Growth and Decline of Furniture Stores Annual Growth in Establishments
March 22,
2019 by Laurie Northington in General
The retail landscape has evolved over the last ten years and continues to shift as more brick and mortar stores shutter their doors amid a growing e-commerce industry.
This is the third factoid in a series of five factoids detailing the dramatic shifts in the furniture industry’s distribution channels, taking place in both sales and in-store counts. The U.S. became over-stored in many channels during the 1990’s and early 2000’s as developers kept building shopping centers and companies continued opening retail outlets.
This factoid tracks the percent of stores closed from two historical perspectives – (1) 2007 to 2012 during the recession and subsequent slow recovery years, and (2) 2012 to 2018 during economic recovery and high growth. During the recession and the immediate recovery years, furniture stores and home furnishings stores shuttered more locations as a percent of total than any other in the key retail furniture groups, closing stores an annual rate of 3.8 percent over those five years. Meanwhile home furnishings stores closed 3.5 percent of locations each year 2007 to 2012. But these two primary channels took their hits early due to the housing and mortgage crises as did home centers. During the last five years furniture and home furnishings stores lost less than 1 percent of its outlets annually. Meanwhile home centers closed 2.2 percent of stores annually in the five-year recessionary/recovery period and continued to lose 1.2 percent annually 2012 to 2018Q1.
Other retail channels continued to grow during the early recession and post period or had minimal store closing, but have closed stores in recent years.

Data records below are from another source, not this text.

Si 14.204 -12.281 3.072
Si 19.507 -12.29 3.068
Si 24.852 -12.312 3.056
C 14.207 -10.406 3.068
C 19.52 -10.398 3.066
C 24.867 -10.402 3.059
Si 12.432 -9.797 3.065
Si 17.742 -9.768 3.067
Si 23.085 -9.754 3.062
Si 28.433 -9.76 3.06
C 12.421 -7.926 3.059
C 17.724 -7.876 3.065
C 23.081 -7.846 3.061
C 28.444 -7.833 3.068
Si 14.177 -7.285 3.062
Si 19.496 -7.239 3.063
Si 24.864 -7.193 3.059
Si 30.237 -7.21 3.076
C 14.138 -5.407 3.061
C 19.444 -5.352 3.061
C 24.841 -5.291 3.054
C 30.268 -5.297 3.089
Si 5.41 -4.818 3.066
Si 15.882 -4.747 3.065
Si 21.213 -4.7 3.054
Si 32.089 -4.703 3.081
Si 26.628 -4.611 3.062
C 5.495 -2.939 3.074
C 10.577 -2.936 3.053
C 15.776 -2.854 3.07
C 32.188 -2.81 3.093
C 26.581 -2.686 3.058
Si 3.783 -2.248 3.084
Si 13.987 -2.249 3.08
Si 19.28 -2.196 3.057
Si 30.413 -2.115 3.09
C 13.702 -0.368 3.134
C 3.966 -0.35 3.116
C 19.049 -0.314 3.055
C 30.82 -0.254 3.069
C 35.997 -0.306 3.098
Si 5.761 0.239 3.149
Si 0.495 0.318 3.107
Si 17.256 0.308 3.074
Si 32.556 0.354 3.085
C 6.062 2.13 3.069
C 11.662 2.117 3.083
C 17.071 2.203 3.074
C 22.354 2.25 3.065
C 32.704 2.25 3.095
C 27.519 2.39 3.146
Si 13.456 2.778 3.085
Si 18.831 2.84 3.067
Si 24.077 2.919 3.075
Si 34.473 2.865 3.09
Si 29.265 2.996 3.104
C 13.377 4.677 3.077
C 18.739 4.73 3.074
C 24.027 4.803 3.09
C 29.295 4.853 3.09
Si 9.757 5.276 3.063
Si 15.16 5.33 3.077
Si 20.502 5.372 3.074
Si 25.776 5.449 3.1
Si 31.061 5.432 3.09
C 9.756 7.203 3.073
C 15.122 7.234 3.079
C 20.46 7.265 3.078
C 25.766 7.321 3.09
Si 7.976 7.861 3.068
Si 13.335 7.854 3.079
Si 18.684 7.875 3.078
Si 23.991 7.909 3.083
Si 29.306 7.917 3.085
C 13.334 9.759 3.083
C 18.672 9.765 3.081
C 23.983 9.778 3.079
Si 11.555 10.41 3.083
Si 16.9 10.395 3.082
Si 22.211 10.392 3.079
C 11.575 12.327 3.09
C 16.92 12.294 3.086
C 22.217 12.274 3.08
Si 13.37 12.941 3.089
Si 18.7 12.916 3.086
Si 23.992 12.869 3.073
C 13.422 14.837 3.096
C 18.754 14.807 3.09
Si 20.539 15.427 3.087
Si 15.226 15.46 3.095
C 15.339 17.357 3.103
Si 18.908 17.977 3.102
Si 11.825 0.217 3.183
Si 27.863 0.575 3.43
Si 8.338 0.212 4.293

These include department stores and electronics and appliances retailers. The only retailers to continuing opening stores were warehouse clubs and superstores, general merchandise stores, and electronic shopping and mail-order houses (non store retailers).
Source: U.S. Bureau of Labor Statistics, Quarterly Census of Employment and Wages
*2007 to 2012 contains five years of data surrounding the Great Recession; 2012 to 2018 Q1 reflect recovery and economic growth years.